Start with a definition. Censorship is the act of reviewing any form of communication “for the purpose of suppressing parts deemed objectionable on moral, political, military, or other grounds,” as the website put it.

Censorship is most powerful when a government uses it. This can be a local school board banning “The Adventures of Huckleberry Finn” because of the book’s language that is offensive to modern readers, or the federal government restricting battlefield information during wartime.

But broadly speaking, there’s not a whole lot of government censorship in America any more. That’s the Constitution’s First Amendment in action. It says governments cannot restrict the freedom of speech.

Most censorship is self-imposed by the people who create the communication. Examples include the movie industry’s morals code from the 1930s to the 1950s, and the decision by most newspapers and broadcasters to avoid foul language or extremely violent imagery so as not to offend their customers.

The problem is what happens when the communications middleman gets removed, and anybody can say whatever they want with no fear of retribution or a lawsuit. This is exactly what’s been going on with social media for years.

If there is anyone who has thrived from a lack of speech restriction, it is the president.
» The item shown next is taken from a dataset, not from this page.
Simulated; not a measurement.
{"formula": "Rb2B10O14(OH)4·H2O", "space_group": "P-1", "property": "relaxed structure and formation energy", "method": {"name": "r²SCAN", "program": "dft", "known_error": "On oxides and halides in our tests, it missed measured formation enthalpies by 0.07 eV per atom and volumes by 1% on average. Its competing phases and elements may have used any of our builds. Put on one zero, their energies agreed within 0.13 meV per atom in nine of ten, but about one magnetic run in fifty ended in another state."}, "notes": ["DFT took every step of the relaxation. No distortion of lower symmetry was looked for, except any that an order of spins or orbitals brings, so the crystal may be unstable against one.", "The hull is built from a list of measured and predicted phases of these elements, in the same method. Most of those were relaxed by a learned potential and then loosely by DFT, which in a few left the potential's cell as it was.", "A label such as Rb1 counts that element's sites, in the structure's order.", "The formation energy is relative to bcc Rb, H₂ molecules, α-rhombohedral B and O₂ molecules.", "Our list of phases has no other structure of this formula, so none was compared.", "The gap in r²SCAN is typically 20 to 30% too narrow, by our tests."], "caution": "Some of these results are doubtful; see the notes after them.", "values": {"formation_energy_eV_per_atom": -2.232, "energy_above_hull_meV_per_atom": 0, "cohesive_energy_eV_per_atom": 5.78, "band_gap_eV": 6.58, "gap_is_direct": false, "least_direct_gap_eV": 6.65, "density_g_per_cm3": 2.45, "volume_Å3_per_atom": 10.79, "magnetic_order": "none", "dimensions_of_bonding": 3, "is_polar": false, "nearest_neighbours_Å": {"H–O": 0.97, "B–O": 1.34, "Rb–O": 2.76}, "neighbours": {"Rb1": "9 O at 2.76 to 3.52 Å [3 more O at 3.81 to 3.89 Å]", "Rb2": "10 O at 2.94 to 3.41 Å [1 more O at 3.59 Å]", "H1, H2, H3 and H4": "1 O at 0.98 to 1.00 Å, facing 1 O at 1.63 to 1.73 Å (O–H···O 160 to 175°)", "H5": "1 O at 0.97 Å, facing 1 O at 2.16 Å (O–H···O 147°)", "H6": "1 O at 0.97 Å, facing 1 O at 1.92 Å (O–H···O 153°)", "B1, B2, B4, B5, B6, B7, B8 and B9": "3 O at 1.34 to 1.39 Å", "B3 and B10": "4 O at 1.46 to 1.48 Å", "O1, O8, O9, O11 and O15": "2 B at 1.35 to 1.47 Å (118 to 133° apart) and 1 Rb at 2.96 to 3.23 Å", "O2, O6, O12 and O13": "2 B at 1.34 to 1.47 Å (122 to 124° apart) and 2 Rb at 3.01 to 3.31 Å", "O3 and O10": "1 H at 0.97 to 1.00 Å and 1 B at 1.36 to 1.37 Å", "O4 and O17": "2 B at 1.35 to 1.47 Å (119 to 123° apart)", "O5": "2 H at 0.98 Å (106° apart) and 1 Rb at 3.20 Å", "O7 and O19": "1 H at 0.97 to 0.98 Å, 1 B at 1.36 Å and 1 Rb at 2.76 to 2.94 Å", "O14, O16 and O18": "2 B at 1.35 to 1.48 Å (118 to 123° apart) and 1 Rb at 3.40 to 3.52 Å"}, "shortest_distances_of_other_pairs_Å": {"Rb–B": 3.46}, "lowest_mixture_of_other_formulas": [{"formula": "RbB5O7(OH)2·H2O", "space_group": "P2_1/c", "share_of_atoms": 0.811, "formation_energy_eV_per_atom": -2.145, "structure_is_by_analogy": true}, {"formula": "RbB5O8", "space_group": "Pbca", "share_of_atoms": 0.189, "formation_energy_eV_per_atom": -2.593, "structure_is_from": "the Materials Project"}], "energy_above_that_mixture_meV_per_atom": -2}, "measured": ["The calculation began from the structure of COD 1533683 (Kristallografiya 48, 634, 2003).", "Measured: volume 10.92 Å³/atom (diffraction)."], "structure": {"cell": {"a": 7.602, "b": 9.236, "c": 12.104, "alpha": 99.62, "beta": 106.99, "gamma": 91.56}, "sites": [["Rb", "2i", 0.0097, 0.4564, 0.2426], ["Rb", "2i", 0.4026, 0.2087, 0.7092], ["H", "2i", 0.0861, 0.8272, 0.5934], ["H", "2i", 0.1207, 0.3694, 0.4984], ["H", "2i", 0.2824, 0.8503, 0.7758], ["H", "2i", 0.1464, 0.9742, 0.7794], ["H", "2i", 0.2406, 0.1133, 0.1312], ["H", "2i", 0.3596, 0.9158, 0.0225], ["B", "2i", 0.0838, 0.146, 0.9738], ["B", "2i", 0.0871, 0.8415, 0.4334], ["B", "2i", 0.0973, 0.8392, 0.2307], ["B", "2i", 0.1335, 0.6723, 0.0578], ["B", "2i", 0.2787, 0.0259, 0.3992], ["B", "2i", 0.3108, 0.5431, 0.5588], ["B", "2i", 0.325, 0.4572, 0.0587], ["B", "2i", 0.4626, 0.2564, 0.3995], ["B", "2i", 0.4891, 0.7415, 0.9689], ["B", "2i", 0.4924, 0.6361, 0.7659], ["O", "2i", 0.007, 0.742, 0.9799], ["O", "2i", 0.02, 0.7873, 0.3166], ["O", "2i", 0.0276, 0.7762, 0.5106], ["O", "2i", 0.0512, 0.1054, 0.8569], ["O", "2i", 0.1991, 0.9093, 0.7266], ["O", "2i", 0.1752, 0.7147, 0.1745], ["O", "2i", 0.1899, 0.4425, 0.4738], ["O", "2i", 0.2106, 0.965, 0.4768], ["O", "2i", 0.205, 0.5529, 0.0057], ["O", "2i", 0.2125, 0.0762, 0.0473], ["O", "2i", 0.2422, 0.9598, 0.2861], ["O", "2i", 0.3403, 0.5445, 0.6753], ["O", "2i", 0.3775, 0.4613, 0.1752], ["O", "2i", 0.3838, 0.3541, 0.9831], ["O", "2i", 0.3893, 0.1537, 0.4476], ["O", "2i", 0.4097, 0.2636, 0.2838], ["O", "2i", 0.4026, 0.6452, 0.5195], ["O", "2i", 0.4154, 0.7276, 0.8509], ["O", "2i", 0.4432, 0.8427, 0.0495]], "relaxed_in": "r²SCAN", "before_relaxation": {"source": "a measured one from the Crystallography Open Database", "space_group": "P-1", "cell": {"a": 7.679, "b": 9.253, "c": 12.053, "alpha": 98.55, "beta": 106.8, "gamma": 91.71}, "sites": [["Rb", "2i", 0.0107, 0.4512, 0.243], ["Rb", "2i", 0.4054, 0.2195, 0.7099], ["H", "2i", 0.0622, 0.8041, 0.6016], ["H", "2i", 0.1312, 0.3992, 0.4899], ["H", "2i", 0.2187, 0.798, 0.7869], ["H", "2i", 0.2314, 0.9336, 0.7292], ["H", "2i", 0.2345, 0.1381, 0.107], ["H", "2i", 0.3555, 0.8851, 0.0452], ["B", "2i", 0.081, 0.1449, 0.9732], ["B", "2i", 0.0812, 0.8365, 0.4344], ["B", "2i", 0.0972, 0.8377, 0.232], ["B", "2i", 0.1352, 0.6723, 0.0589], ["B", "2i", 0.2748, 0.0203, 0.4001], ["B", "2i", 0.3159, 0.5518, 0.56], ["B", "2i", 0.3227, 0.456, 0.0582], ["B", "2i", 0.4585, 0.2508, 0.3996], ["B", "2i", 0.4941, 0.744, 0.9712], ["B", "2i", 0.4964, 0.6406, 0.7658], ["O", "2i", 0.007, 0.7413, 0.979], ["O", "2i", 0.0211, 0.7832, 0.3167], ["O", "2i", 0.0215, 0.7701, 0.5094], ["O", "2i", 0.0478, 0.1059, 0.8566], ["O", "2i", 0.1428, 0.8685, 0.7334], ["O", "2i", 0.1766, 0.7113, 0.175], ["O", "2i", 0.1969, 0.4506, 0.4756], ["O", "2i", 0.2042, 0.9605, 0.4773], ["O", "2i", 0.2049, 0.5517, 0.005], ["O", "2i", 0.2092, 0.0744, 0.0472], ["O", "2i", 0.2433, 0.9546, 0.2873], ["O", "2i", 0.3456, 0.5505, 0.6759], ["O", "2i", 0.3751, 0.4581, 0.1741], ["O", "2i", 0.3829, 0.3542, 0.9815], ["O", "2i", 0.3855, 0.1478, 0.4485], ["O", "2i", 0.4066, 0.2582, 0.2836], ["O", "2i", 0.407, 0.6522, 0.5198], ["O", "2i", 0.4218, 0.7325, 0.8527], ["O", "2i", 0.4472, 0.843, 0.0511]]}}, "notes_on_the_results": {"notes": ["The crystal's relaxation moved far from the starting structure.", "Through its 3 to 4 O, each B shares corners with 2 to 4 B (B–O–B 118 to 133°). That count leaves out Rb.", "Started from a learned potential's guess instead, DFT ends with 10 of the 74 atoms over 0.15 Å from the places that are given, by up to 0.87 Å for O. That is 35 meV lower for all 74 atoms together.", "No moments survive from a start with parallel spins.", "The band gap is indirect, from the zone-boundary point k = (0.5, 0, −0.5) to Γ. The least direct gap lies at Γ. Here k is in the reciprocal axes of the conventional cell."]}, "run_times": {"relaxation_and_ground_state": ["The learned potential PET-MAD, first guess at the structure, which DFT may not use (74 atoms): 35 s on 4 vCPUs (Intel Xeon).", "r²SCAN single point, 4 runs (74 atoms): from 11 s (12 k-points, spin-polarised) to 23 s (60 k-points) on 16 vCPUs, summing to 77 s.", "r²SCAN relaxation, 3 runs (74 atoms, 12 k-points): from 12 s (5 steps) to 46 s (10 steps) on 16 vCPUs, summing to 77 s.", "r²SCAN single point with band energies, 2 runs (74 atoms, 12 k-points): 10 s (bands at 15 k-points) and 67 s (bands at 86 k-points) on 16 vCPUs.", "Together these used 64 vCPU-minutes."]}}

He’s used Twitter to promote himself — first his TV show and now his administration — to denigrate his opponents, to fire his secretary of state and others, and to sell his image as a tough guy to his millions of fans. Clearly, it worked.

But last week’s trashing of the U.S. Capitol flipped an online switch. Twitter banned the president, fearing he will use the service to incite violence when Joe Biden is sworn into office.

Twitter’s decision is not censorship. It is not the government preventing someone from speaking out. It is a private company deciding it no longer wishes to allow someone to use its services. There’s a big difference.

Every newspaper, every radio station, every television broadcaster commits a form of censorship every day when it decides not to pay attention to information it has received. This decision might be for space or time limitations, or the judgment that the information will not interest its audience. In every case, it is the communicator’s First Amendment right not to use the information. The sender has no legal right to demand that it be used.

It’s the same thing with social media. The president is certainly the highest-profile person that Twitter has banned. But just as this newspaper gets to decide what information goes onto its pages, Twitter gets to decide who can use its platform.

There’s really no debate about this. Trump fans can complain that Twitter or any other company is being unfair, and that may be true. But the First Amendment does not require fairness in its protections of speech and media rights.

As for Trump and anyone else determined to speak their piece, the lesson from this episode is that if you truly want no restrictions, you have to control the message. The president could do just that by starting or purchasing a television channel or a social media platform.

Most likely, Twitter and other social media companies are taking action because they worry the government will make them liable for the content people put on their platform. They need to worry: If last week proved anything, it’s that the social media volume is out of control.